THE DEMOCRATIC National Committee will ask cities next month if they are interested in hosting the party's 2016 convention.
U.S. Rep. Bob Brady has his answer. Tomorrow, the city's Democratic Party chairman will make his case for a convention bid to political, tourism and labor leaders from the region.
To do so, Brady is bringing to Philly the team that produced the 2012 convention in Charlotte, N.C. They will explain the complicated process of winning the bid.
For Brady, it will be a trip through what might have been.
Brady, who first publicly floated the idea of a 2016 convention during the Charlotte convention 11 months ago, had been cheerleader-in-chief for an effort to hold the 2012 soiree here.
Mayor Nutter balked, Brady said, at the potential costs while the city struggled financially.
"He made a statement - and I hold him to it - that we'll try for 2016," Brady said yesterday.
Nutter, who is not attending the meeting or sending anyone from his staff, seems nowhere close to being committed to a bid.
Through a spokesman, Nutter yesterday reiterated all the reasons he cited while responding cautiously when Brady floated the idea in September.
Nutter is concerned about the cost of security, part of the millions of dollars the region would need to raise to run a convention. A planning group from the private and public sectors also would have to be assembled.
"This meeting is a very preliminary step toward getting information and putting us in a position to evaluate and help make the decision about whether to pursue a convention," Nutter said.
Brady has been lobbying his colleague, Florida U.S. Rep. Debbie Wasserman Schultz, chairwoman of the Democratic National Committee.

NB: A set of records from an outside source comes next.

Relaxed structures from a DFT study of an O vacancy holding one H in amorphous Ga-Zn oxide (Ga:Zn = 1:5)

They can include metastable forms and reference structures, such as a clean host or a free molecule. Learned potentials proposed many of the starting structures, and made any amorphous part.

A periodic cell (Ga12HO77Zn60, charge +1), relaxed in r2SCAN:
150
Lattice="12.428 0 0 0 12.428 0 0 0 12.428" pbc="T T T"
O 8.962 8.875 0.034
Zn 2.918 1.64 0.07
Zn 4.73 9.458 0.052
O 5.754 7.71 0.184
O 3.19 3.579 0.383
O 0.108 8.138 0.459
O 9.761 3.485 0.592
Zn 5.845 5.678 0.602
O 0.619 11.582 0.579
O 6.244 3.607 0.721
Zn 2.673 11.466 0.698
Zn 6.621 12.115 0.743
Zn 9.307 5.393 0.936
Zn 7.455 7.912 1.048
O 8.735 11.77 1.098
Zn 8.022 2.752 1.232
Zn 1.875 4.69 1.329
O 12.403 4.972 1.352
Zn 0.199 9.86 1.371
Ga 9.236 10.066 1.438
O 7.695 6.032 1.596
O 2.257 6.906 1.679
O 3.837 10.118 1.676
O 2.519 0.748 1.767
Zn 4.643 3.542 1.944
Zn 0.602 0.524 2.04
Zn 11.147 3.615 1.99
Zn 0.246 6.867 1.979
O 10.869 10.045 2.205
O 5.128 5.38 2.49
Zn 2.777 8.702 2.473
O 8.001 9.196 2.468
O 6.332 12.305 2.638
O 12.165 2.178 2.743
Zn 8.338 0.167 2.879
O 8.072 2.154 3.053
Zn 3.442 6.079 3.088
O 1.133 9.54 3.125
Zn 4.936 10.984 3.08
O 2.441 4.377 3.211
O 10.047 4.603 3.307
Zn 6.872 5.557 3.387
Zn 3.303 1.05 3.537
O 4.686 2.519 3.614
O 11.774 7.087 3.6
Ga 11.121 10.914 3.788
O 0.12 12.116 3.804
Zn 6.319 1.546 3.877
Zn 0.943 3.27 3.891
O 3.541 7.756 4.005
Zn 11.201 1.189 4.135
O 9.733 12.113 4.124
Ga 7.656 8.993 4.207
Zn 1.84 11.05 4.273
O 3.63 11.762 4.299
Zn 8.913 3.362 4.393
Ga 11.134 5.599 4.392
O 6.915 7.275 4.375
O 6.022 9.897 4.438
Zn 0.206 8.515 4.623
O 2.143 2.039 4.842
Zn 3.486 3.591 4.78
Zn 5.221 8.101 4.829
O 7.587 4.656 5.048
O 12.346 4.401 5.175
O 11.284 9.834 5.225
O 7.078 0.628 5.415
O 10.135 2.107 5.421
Zn 6.268 11.399 5.594
H 10.396 7.413 5.668
Zn 2.662 8.117 5.721
O 8.663 8.853 5.716
Zn 8.195 6.641 5.775
O 1.85 9.88 5.849
Zn 8.949 0.556 5.945
O 10.207 6.478 5.851
O 0.967 7.284 6.03
O 3.013 4.574 6.343
Zn 1.236 5.342 6.394
Zn 11.458 3.149 6.503
Ga 9.955 9.896 6.505
Zn 1.96 1.495 6.632
O 4.373 7.892 6.593
Zn 7.011 4.338 6.888
O 9.172 11.423 7.244
O 10.113 4.197 7.411
O 7.18 6.434 7.376
O 5.959 10.77 7.361
O 1.111 12.322 7.361
Zn 5.055 6.378 7.462
Ga 1.813 10.662 7.459
O 0.547 2.621 7.683
O 7.649 2.695 7.731
Zn 0.346 7.74 7.803
O 11.012 9.08 7.832
O 3.563 1.526 7.93
Zn 3.696 3.64 7.908
Zn 4.857 9.276 7.875
O 5.363 4.603 8.017
Zn 4.562 12.21 8.043
O 0.229 5.768 8.136
Zn 10.642 5.876 8.065
Zn 12.219 0.908 8.35
O 10.338 1.443 8.377
O 3.441 10.614 8.383
Ga 9.315 2.961 8.472
Zn 7.443 11.032 8.592
O 1.127 9.394 8.789
Zn 6.495 1.798 8.881
Ga 7.192 7.363 8.984
Zn 9.894 12.157 9.045
Zn 0.622 4.063 9.126
O 5.367 7.795 9.084
Zn 9.9 7.955 9.163
O 5.986 0.053 9.347
O 8.09 8.942 9.27
Ga 11.858 9.981 9.326
Zn 2.555 1.672 9.553
O 2.601 3.728 9.585
O 11.808 11.772 9.625
Zn 6.085 4.724 9.924
Zn 2.734 9.842 10.112
O 5.69 2.894 10.207
O 9.149 3.604 10.203
O 8.572 11.519 10.223
Zn 9.309 5.616 10.26
O 7.41 6.062 10.28
O 10.96 8.951 10.458
O 11.958 3.735 10.692
Zn 4.821 7.333 10.879
Zn 5.058 11.95 10.951
O 1.668 1.197 11.072
Zn 7.924 9.844 11.075
Ga 3.08 4.571 11.174
O 4.703 5.431 11.231
Ga 10.458 2.897 11.325
O 3.254 8.404 11.274
Zn 0.03 0.2 11.407
O 3.415 11.081 11.392
O 1.645 5.666 11.547
O 10.733 1.117 11.596
Zn 9.043 0.232 11.776
Zn 12.173 5.266 11.821
Ga 5.981 2.29 11.874
O 10.353 6.114 11.904
O 6.28 10.623 11.925
Zn 10.758 8.027 12.084
Zn 1.9 7.477 12.208
O 4.782 0.973 12.286
O 7.53 1.353 12.308

A periodic cell (Ga12HO77Zn60, charge +1), relaxed in HSE06:
150
Lattice="12.428 0 0 0 12.428 0 0 0 12.428" pbc="T T T"
O 8.969 8.892 0.036
Zn 2.914 1.646 0.071
Zn 4.755 9.441 0.075
O 5.786 7.703 0.174
O 3.187 3.588 0.377
O 0.12 8.145 0.45
O 9.78 3.465 0.598
Zn 5.869 5.677 0.6
O 0.619 11.575 0.578
O 6.246 3.607 0.716
Zn 2.677 11.459 0.691
Zn 6.622 12.129 0.745
Zn 7.493 7.888 1.044
Zn 9.408 5.382 1.137
O 8.732 11.768 1.101
Zn 8.028 2.757 1.209
Zn 1.895 4.7 1.338
O 12.422 4.956 1.355
Zn 0.186 9.86 1.376
Ga 9.232 10.069 1.445
O 7.711 6.023 1.612
O 2.271 6.901 1.667
O 3.84 10.11 1.671
O 2.524 0.742 1.761
Zn 4.654 3.544 1.945
Zn 0.617 0.501 2.05
Zn 11.191 3.56 1.958
Zn 0.266 6.865 1.957
O 10.862 10.058 2.209
O 5.128 5.379 2.482
Zn 2.776 8.7 2.48
O 8.023 9.175 2.476
O 6.334 12.302 2.64
O 12.185 2.161 2.758
Zn 8.342 0.173 2.879
O 8.071 2.158 3.034
Zn 3.452 6.087 3.083
O 1.133 9.531 3.123
Zn 4.933 10.986 3.082
O 2.444 4.388 3.22
O 10.047 4.635 3.214
Zn 6.861 5.575 3.386
Zn 3.3 1.05 3.536
O 4.688 2.515 3.612
O 11.773 7.086 3.564
Ga 11.119 10.911 3.793
O 0.118 12.101 3.808
Zn 6.323 1.54 3.869
Zn 0.952 3.275 3.901
O 3.545 7.758 4.006
Zn 11.205 1.176 4.135
O 9.742 12.117 4.123
Ga 7.659 8.982 4.207
Ga 11.123 5.607 4.348
Zn 1.835 11.036 4.286
O 3.62 11.759 4.286
Zn 8.913 3.374 4.351
O 6.904 7.279 4.391
O 6.04 9.903 4.431
Zn 0.191 8.504 4.609
O 2.14 2.034 4.845
Zn 3.478 3.58 4.777
Zn 5.218 8.128 4.833
O 7.589 4.65 5.038
O 12.315 4.41 5.147
O 11.275 9.825 5.221
O 7.093 0.625 5.404
O 10.137 2.131 5.394
H 10.35 7.409 5.595
Zn 6.296 11.392 5.603
Zn 2.664 8.12 5.721
O 8.666 8.861 5.711
O 10.178 6.475 5.776
Zn 8.183 6.628 5.779
Zn 8.96 0.568 5.945
O 1.855 9.879 5.862
O 0.967 7.288 6.017
O 2.985 4.562 6.336
Zn 1.214 5.347 6.379
Zn 11.438 3.174 6.502
Ga 9.956 9.889 6.506
Zn 1.955 1.5 6.642
O 4.375 7.894 6.59
Zn 7.017 4.324 6.884
O 9.178 11.416 7.239
O 10.107 4.203 7.441
O 7.189 6.425 7.389
O 5.958 10.772 7.362
O 1.109 12.316 7.355
Zn 5.077 6.394 7.472
Ga 1.81 10.662 7.466
O 0.53 2.622 7.678
O 7.647 2.694 7.747
Zn 0.329 7.746 7.783
O 11.016 9.084 7.836
O 3.557 1.528 7.932
Zn 3.681 3.654 7.903
Zn 4.857 9.276 7.871
O 5.356 4.602 7.997
Zn 4.551 12.204 8.05
O 0.228 5.774 8.132
Zn 10.647 5.857 8.135
Zn 12.201 0.902 8.323
O 10.318 1.434 8.348
O 3.438 10.606 8.378
Ga 9.31 2.957 8.484
Zn 7.44 11.04 8.592
O 1.127 9.397 8.789
Zn 6.482 1.803 8.893
Ga 7.199 7.353 8.994
Zn 9.898 12.147 9.04
Zn 0.62 4.065 9.126
O 5.377 7.791 9.08
Zn 9.893 7.976 9.183
O 5.973 0.053 9.343
O 8.08 8.934 9.285
Ga 11.866 9.977 9.326
Zn 2.555 1.695 9.559
O 2.598 3.741 9.586
O 11.807 11.766 9.613
Zn 6.05 4.725 9.91
Zn 2.74 9.849 10.117
O 5.685 2.894 10.216
O 9.141 3.577 10.218
O 8.567 11.525 10.219
O 7.389 6.054 10.285
Zn 9.267 5.583 10.385
O 10.974 8.96 10.466
O 11.93 3.761 10.682
Zn 4.828 7.332 10.88
Zn 5.055 11.951 10.962
O 1.656 1.225 11.072
Zn 7.922 9.855 11.082
Ga 3.068 4.581 11.176
O 4.687 5.435 11.224
Ga 10.46 2.891 11.33
O 3.279 8.424 11.291
Zn 0.038 0.194 11.403
O 3.382 11.124 11.366
O 1.636 5.678 11.529
O 10.735 1.113 11.581
Zn 9.044 0.232 11.78
Zn 12.166 5.267 11.833
Ga 5.979 2.292 11.876
O 6.271 10.629 11.933
O 10.339 6.111 11.993
Zn 10.761 8.021 12.081
Zn 1.91 7.478 12.195
O 4.783 0.982 12.29
O 7.526 1.352 12.301

A periodic cell (Ga12HO77Zn60, charge +1), relaxed in r2SCAN:
150
Lattice="12.428 0 0 0 12.428 0 0 0 12.428" pbc="T T T"
Zn 3.045 1.689 0.123
O 5.878 7.68 0.123
O 9.159 8.9 0.121
Zn 4.785 9.348 0.173
O 3.242 3.681 0.382
O 0.129 8.148 0.419
O 6.385 3.621 0.6
Zn 5.954 5.687 0.569
O 9.858 3.477 0.652
Zn 2.666 11.486 0.738
Zn 6.703 12.231 0.744
O 0.657 11.542 0.771
Zn 7.616 7.876 1.007
O 8.797 11.759 1.145
Zn 8.138 2.684 1.152
O 0.039 4.936 1.3
Zn 9.503 5.386 1.276
Zn 1.907 4.595 1.434
Zn 0.205 9.797 1.48
Ga 9.328 10.071 1.533
O 7.765 6.039 1.616
O 2.28 6.89 1.64
O 3.769 10.077 1.658
O 2.556 0.792 1.795
Zn 4.781 3.559 1.809
Zn 11.276 3.546 2
Zn 0.284 6.841 1.95
Zn 0.648 0.52 2.186
O 5.171 5.394 2.412
O 7.874 9.303 2.35
O 10.909 9.939 2.38
Zn 2.721 8.673 2.524
O 6.338 12.355 2.62
Zn 8.351 0.106 2.942
O 12.154 2.145 2.913
Zn 4.967 10.983 2.882
O 8.13 2.094 2.975
Zn 3.483 6.044 3.027
O 10.088 4.677 3.203
O 2.329 4.449 3.342
O 1.123 9.503 3.253
Zn 6.88 5.619 3.43
O 4.642 2.596 3.48
Zn 3.326 1.097 3.553
O 11.864 7.042 3.595
Zn 6.327 1.715 3.775
Ga 11.216 10.889 3.905
O 0.192 12.114 3.932
O 3.567 7.698 3.974
Zn 0.914 3.245 4.064
Ga 7.527 9.14 4.089
O 9.777 12.052 4.13
Zn 11.061 1.139 4.212
Zn 8.916 3.398 4.25
O 5.877 9.931 4.329
O 3.736 11.795 4.277
Ga 11.061 5.667 4.442
O 6.966 7.347 4.397
Zn 1.892 11.033 4.353
Zn 3.529 3.608 4.755
Zn 5.223 8.121 4.836
Zn 0.05 8.458 4.76
O 2.199 2.035 4.924
O 7.384 4.371 4.86
O 12.233 4.385 5.287
Zn 5.533 11.659 5.324
O 6.628 0.799 5.426
O 9.981 2.159 5.449
O 11.345 9.921 5.446
O 8.697 9.117 5.463
Zn 2.633 8.049 5.636
O 10.171 6.439 5.868
Zn 8.374 7.155 5.869
O 2.041 9.865 5.886
Zn 8.405 1.042 6.13
O 0.968 7.237 6.119
Zn 1.306 5.285 6.298
O 3.062 4.546 6.353
Ga 9.773 10.236 6.426
Zn 11.367 3.002 6.583
O 4.333 7.785 6.559
Zn 1.861 1.42 6.683
Zn 7.134 4.325 6.758
O 8.662 11.706 7.025
O 5.438 10.82 7.051
O 7.238 6.375 7.214
Zn 5.117 6.28 7.328
O 1.016 12.225 7.33
Zn 10.992 5.736 7.396
Ga 1.736 10.582 7.494
O 7.796 2.511 7.628
O 0.45 2.466 7.748
O 10.186 4.092 7.708
Zn 4.659 9.215 7.829
Zn 3.741 3.571 7.906
O 5.446 4.507 7.885
Zn 7.122 10.852 7.95
O 3.478 1.479 8.011
Zn 0.743 7.491 8.053
O 10.545 10.302 8.13
Zn 4.402 12.177 8.062
O 0.317 5.649 8.176
O 7.931 9.05 8.16
O 3.31 10.547 8.519
Zn 12.203 0.694 8.556
O 10.334 1.282 8.677
Zn 6.537 1.626 8.749
Ga 9.334 2.834 8.662
O 1.02 9.238 8.697
Ga 7.229 7.44 8.776
Zn 9.571 11.992 8.816
O 5.394 7.775 9.009
Zn 0.629 3.902 9.15
O 6.034 12.291 9.233
Ga 11.883 9.995 9.398
Zn 9.291 9.249 9.525
O 2.645 3.721 9.576
Zn 2.551 1.658 9.666
Zn 6.104 4.722 9.767
O 12.324 11.659 9.921
O 5.894 2.847 10.05
O 7.544 6.021 9.97
O 10.998 8.568 10.12
Zn 2.771 9.929 10.257
O 9.078 3.406 10.398
O 8.899 11.165 10.42
H 7.849 8.475 10.487
O 11.902 3.753 10.677
Zn 9.101 5.338 10.75
Zn 4.909 7.351 10.817
Zn 5.062 11.978 10.93
Ga 3.095 4.637 11.143
O 4.774 5.426 11.122
O 1.667 1.416 11.232
O 3.355 8.465 11.34
Ga 10.54 2.796 11.424
O 1.652 5.763 11.36
Zn 7.703 9.863 11.354
O 3.315 11.336 11.377
Zn 0.199 0.177 11.585
Ga 6.167 2.303 11.736
Zn 9.264 0.085 11.805
O 10.892 1.075 11.832
Zn 12.226 5.268 11.785
Zn 10.811 8 11.948
O 10.35 6.071 11.997
O 6.156 10.696 12.061
O 4.896 1.074 12.217
O 7.672 1.295 12.197
Zn 1.945 7.486 12.192

A periodic cell (Ga12HO77Zn60, charge +1), relaxed in HSE06:
150
Lattice="12.428 0 0 0 12.428 0 0 0 12.428" pbc="T T T"
Zn 3.034 1.697 0.127
O 5.88 7.691 0.121
O 9.156 8.903 0.125
Zn 4.775 9.358 0.165
O 3.235 3.687 0.38
O 0.125 8.151 0.42
O 9.858 3.479 0.647
O 6.383 3.623 0.608
Zn 5.955 5.698 0.582
Zn 2.663 11.482 0.741
Zn 6.703 12.236 0.749
O 0.656 11.54 0.765
Zn 7.615 7.878 1.012
O 8.793 11.747 1.143
Zn 8.136 2.688 1.152
O 0.035 4.936 1.302
Zn 9.508 5.389 1.279
Zn 1.909 4.622 1.43
Zn 0.196 9.801 1.483
Ga 9.328 10.065 1.536
O 7.77 6.041 1.617
O 2.275 6.883 1.639
O 3.766 10.069 1.661
O 2.553 0.788 1.793
Zn 4.777 3.566 1.815
Zn 0.277 6.844 1.947
Zn 11.274 3.545 1.997
Zn 0.648 0.516 2.183
O 5.169 5.397 2.416
O 7.895 9.289 2.367
O 10.905 9.947 2.38
Zn 2.72 8.666 2.528
O 6.335 12.347 2.622
Zn 8.35 0.108 2.932
O 12.151 2.145 2.909
Zn 4.962 10.973 2.889
O 8.129 2.093 2.972
Zn 3.483 6.049 3.03
O 10.09 4.673 3.202
O 2.335 4.448 3.335
O 1.122 9.493 3.251
Zn 6.881 5.624 3.432
Zn 3.328 1.093 3.549
O 4.647 2.587 3.478
O 11.851 7.035 3.59
Zn 6.327 1.7 3.774
Ga 11.212 10.891 3.903
O 0.188 12.106 3.923
O 3.572 7.699 3.974
Zn 0.917 3.244 4.055
Ga 7.532 9.131 4.097
O 9.778 12.051 4.117
Zn 11.054 1.136 4.2
Zn 8.913 3.395 4.249
O 5.89 9.929 4.329
O 3.736 11.791 4.275
Ga 11.058 5.662 4.438
O 6.965 7.347 4.405
Zn 1.885 11.025 4.359
Zn 3.517 3.592 4.748
Zn 5.223 8.131 4.835
Zn 0.04 8.451 4.751
O 2.191 2.027 4.918
O 7.388 4.375 4.864
O 12.232 4.385 5.279
Zn 5.534 11.655 5.324
O 6.638 0.792 5.423
O 9.987 2.157 5.447
O 11.332 9.918 5.434
O 8.69 9.116 5.475
Zn 2.641 8.058 5.634
O 10.168 6.428 5.861
Zn 8.373 7.153 5.874
O 2.041 9.867 5.894
Zn 8.409 1.038 6.138
O 0.978 7.239 6.108
O 3.05 4.531 6.346
Zn 1.3 5.285 6.291
Ga 9.774 10.23 6.426
Zn 11.368 3.006 6.583
O 4.337 7.788 6.558
Zn 1.871 1.429 6.69
Zn 7.128 4.321 6.759
O 8.673 11.697 7.025
O 5.438 10.821 7.053
O 7.247 6.377 7.228
Zn 5.144 6.303 7.346
O 1.027 12.223 7.325
Zn 10.981 5.729 7.392
Ga 1.736 10.583 7.496
O 7.8 2.506 7.638
O 10.198 4.084 7.723
O 0.456 2.466 7.752
Zn 4.656 9.215 7.825
Zn 3.738 3.588 7.904
O 5.445 4.515 7.887
Zn 7.127 10.845 7.931
O 3.487 1.484 8.008
Zn 0.752 7.497 8.034
O 10.55 10.29 8.122
Zn 4.402 12.169 8.075
O 0.309 5.66 8.167
O 7.931 9.045 8.173
Zn 12.205 0.689 8.54
O 3.306 10.54 8.519
O 10.334 1.274 8.656
Ga 9.34 2.822 8.658
O 1.013 9.242 8.688
Zn 6.53 1.639 8.765
Ga 7.233 7.442 8.788
Zn 9.589 11.981 8.81
O 5.399 7.773 9.01
Zn 0.619 3.915 9.146
O 6.023 12.301 9.235
Ga 11.881 9.991 9.39
Zn 9.292 9.259 9.533
O 2.645 3.734 9.579
Zn 2.555 1.687 9.66
Zn 6.098 4.734 9.772
O 12.314 11.653 9.911
O 7.551 6.027 9.974
O 5.915 2.86 10.068
O 11 8.574 10.118
Zn 2.774 9.933 10.261
O 9.094 3.396 10.39
O 8.903 11.171 10.416
H 7.852 8.48 10.495
O 11.904 3.749 10.682
Zn 9.106 5.324 10.742
Zn 4.903 7.351 10.822
Zn 5.07 11.987 10.944
Ga 3.093 4.64 11.147
O 4.764 5.43 11.122
O 1.677 1.398 11.222
O 3.347 8.46 11.335
Ga 10.544 2.796 11.425
O 1.65 5.757 11.366
Zn 7.707 9.884 11.364
O 3.331 11.319 11.389
Zn 0.199 0.171 11.574
Ga 6.165 2.311 11.749
Zn 9.262 0.088 11.812
O 10.89 1.077 11.823
Zn 12.22 5.261 11.791
Zn 10.806 8 11.941
O 10.345 6.071 11.994
O 6.155 10.703 12.07
O 4.89 1.09 12.212
O 7.666 1.297 12.206
Zn 1.936 7.481 12.19

Al 1.007 5.816 10.575
Al 5.062 5.782 10.572
Ni 1.048 8.324 10.621
Al 2.978 2.552 11.642
Al -0.954 7.512 11.641
Al -1.014 2.485 11.657
Ni -5.013 5.014 11.696
Ni -1.061 5.015 11.697
Ni 3.02 5.034 11.706
Ni 7.106 5.033 11.705
Al 3.038 7.446 11.657
Ni 0.994 1.67 12.974
Al -3.037 3.866 12.975
Al 5.062 4.12 12.975
Al 0.974 4.166 12.976
Ta -3.039 6.404 12.975
Ni 5.06 6.507 12.974
Ni 1.027 6.629 12.973
Al 1.05 9.126 12.975
Ni 3.019 5.031 14.243
Ni 7.104 5.032 14.242
Al -1.015 2.484 14.293
Al 2.976 2.55 14.31
Ni -5.013 5.013 14.252
Ni -1.063 5.012 14.253
Al 3.038 7.444 14.293
Al -0.954 7.51 14.309
Ni 0.976 3.363 15.329
Ni 1.047 8.323 15.328
Al 1.018 0.854 15.374
Ni -3.039 3.305 15.391
Ni 5.062 3.309 15.354
Al 1.006 5.815 15.374
Al 5.062 5.781 15.378
Al -3.038 5.781 15.547
Ni -1.019 1.658 16.567
Al -5.063 4.15 16.575
Al -1.014 4.15 16.575
Al 3.025 4.159 16.554
Ni -5.09 6.628 16.598
Ni -0.987 6.629 16.597
Ni 3.042 6.619 16.567
Al -1.001 9.119 16.554
Al -3.038 2.478 17.733
Al 0.999 2.51 17.719
Ni -7.083 4.989 17.726
Ni 1.008 4.988 17.726
Ni 5.062 4.951 17.706
Al -3.037 7.456 17.739
Al 1.025 7.47 17.719
Ni -3.038 4.95 17.797
Al -1.016 0.837 18.897
Ni -5.054 3.31 18.891
Ni -1.021 3.31 18.89
Ni 3.032 3.316 18.88
Al -5.069 5.801 18.917
Al -1.007 5.801 18.916
Al 3.041 5.797 18.897
Ni -1.006 8.276 18.88
Al 5.062 4.153 20.05
Ni 1.005 1.69 20.076
Al -3.038 4.146 20.083
Al 1.01 4.161 20.053
Ni -3.038 6.636 20.088
Ni 5.062 6.636 20.09
Ni 1.018 6.65 20.076
Al 1.014 9.121 20.053
Al -1.014 2.493 21.242
Al 3.034 2.495 21.237
Ni -5.065 4.98 21.241
Ni -1.011 4.979 21.241
Ni 3.038 4.978 21.224
Ni 7.085 4.979 21.224
Al -1.01 7.455 21.237
Al 3.038 7.453 21.242
Al 1.01 0.834 22.396
Ni -3.038 3.328 22.389
Ni 1.011 3.331 22.375
Ni 5.062 3.326 22.371
Al -3.038 5.793 22.403
Al 1.014 5.795 22.396
Al 5.062 5.789 22.399
Ni 1.013 8.291 22.375
Ni -1.013 1.646 23.603
Al -5.065 4.138 23.577
Al -1.011 4.138 23.577
Al 3.037 4.138 23.572
Ni -5.064 6.607 23.602
Ni -1.011 6.606 23.602
Ni 3.038 6.606 23.602
Al -1.013 9.097 23.572

A periodic cell (Al88Ni87Ta), relaxed in r2SCAN with the first 24 atoms held:
176
Lattice="8.0999 4.9602 0 -8.0999 4.9602 0 0 0 25.9508" pbc="T T T"
Al -1.013 0.835 0
Ni -5.063 3.319 0
Ni -1.013 3.319 0
Ni 3.037 3.319 0
Al -5.063 5.794 0
Al -1.012 5.795 0
Al 3.037 5.795 0
Ni -1.012 8.279 0
Al -3.038 2.48 1.306
Al 1.012 2.48 1.306
Ni -7.088 4.926 1.26
Ni -3.038 4.926 1.26
Ni 1.012 4.926 1.26
Ni 5.063 4.926 1.26
Al -3.037 7.44 1.306
Al 1.012 7.44 1.306
Al -3.038 2.48 24.645
Al 1.012 2.48 24.645
Al -3.037 7.44 24.645
Al 1.012 7.44 24.645
Ni -7.088 4.926 24.691
Ni -3.038 4.926 24.691
Ni 1.012 4.926 24.691
Ni 5.063 4.926 24.691
Ni -1.013 1.652 2.344
Ni -1.013 6.611 2.348
Al -5.063 4.145 2.379
Al -1.013 4.143 2.373
Al 3.037 4.145 2.379
Ni -5.063 6.614 2.351
Ni 3.037 6.614 2.351
Al -1.013 9.103 2.376
Al -3.04 5.802 3.55
Al 1.014 5.802 3.55
Al 1.012 0.842 3.554
Ni -3.035 3.338 3.569
Ni 1.009 3.338 3.569
Ni 5.06 3.339 3.575
Al 5.062 5.802 3.554
Ni 1.015 8.299 3.575
Al -1.013 2.505 4.705
Al 3.034 2.514 4.715
Ni -5.063 5 4.726
Ni -1.014 4.991 4.71
Ni 3.037 5 4.726
Ni 7.087 4.987 4.715
Al -1.013 7.469 4.708
Al 3.04 7.475 4.716
Ni 1.008 1.704 5.87
Al -3.037 4.174 5.884
Al 1.01 4.174 5.883
Al 5.06 4.175 5.894
Ni -3.038 6.663 5.859
Ni 1.012 6.662 5.86
Ni 5.066 6.664 5.87
Al 1.015 9.134 5.894
Al -1.013 0.849 7.03
Al -5.064 5.84 7.049
Al -1.013 5.821 7.029
Al 3.038 5.84 7.049
Ni -1.014 3.321 7.062
Ni -5.052 3.356 7.076
Ni 3.026 3.355 7.076
Ni -1.013 8.279 7.07
Al -3.033 2.533 8.234
Al 1.007 2.533 8.233
Ni -7.077 5.013 8.21
Ni -3.032 5.01 8.185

A DNC official in June confirmed that Brady and Wasserman Schultz had spoken about the 2016 convention.
The Democratic National Committee was last held in Philadelphia in 1948, when the party nominated President Harry S. Truman. The Republican National Convention was also held here in 1948, when the party nominated New York Gov. Thomas Dewey.
The city hosted the Republican National Convention in 2000, where then-Texas Gov. George W. Bush was nominated.
A nonprofit set up to run the 2000 convention raised $66 million, including $39 million from taxpayers in the Philadelphia region. A report compiled by the city later said the convention resulted in $345 million in economic impact to the region.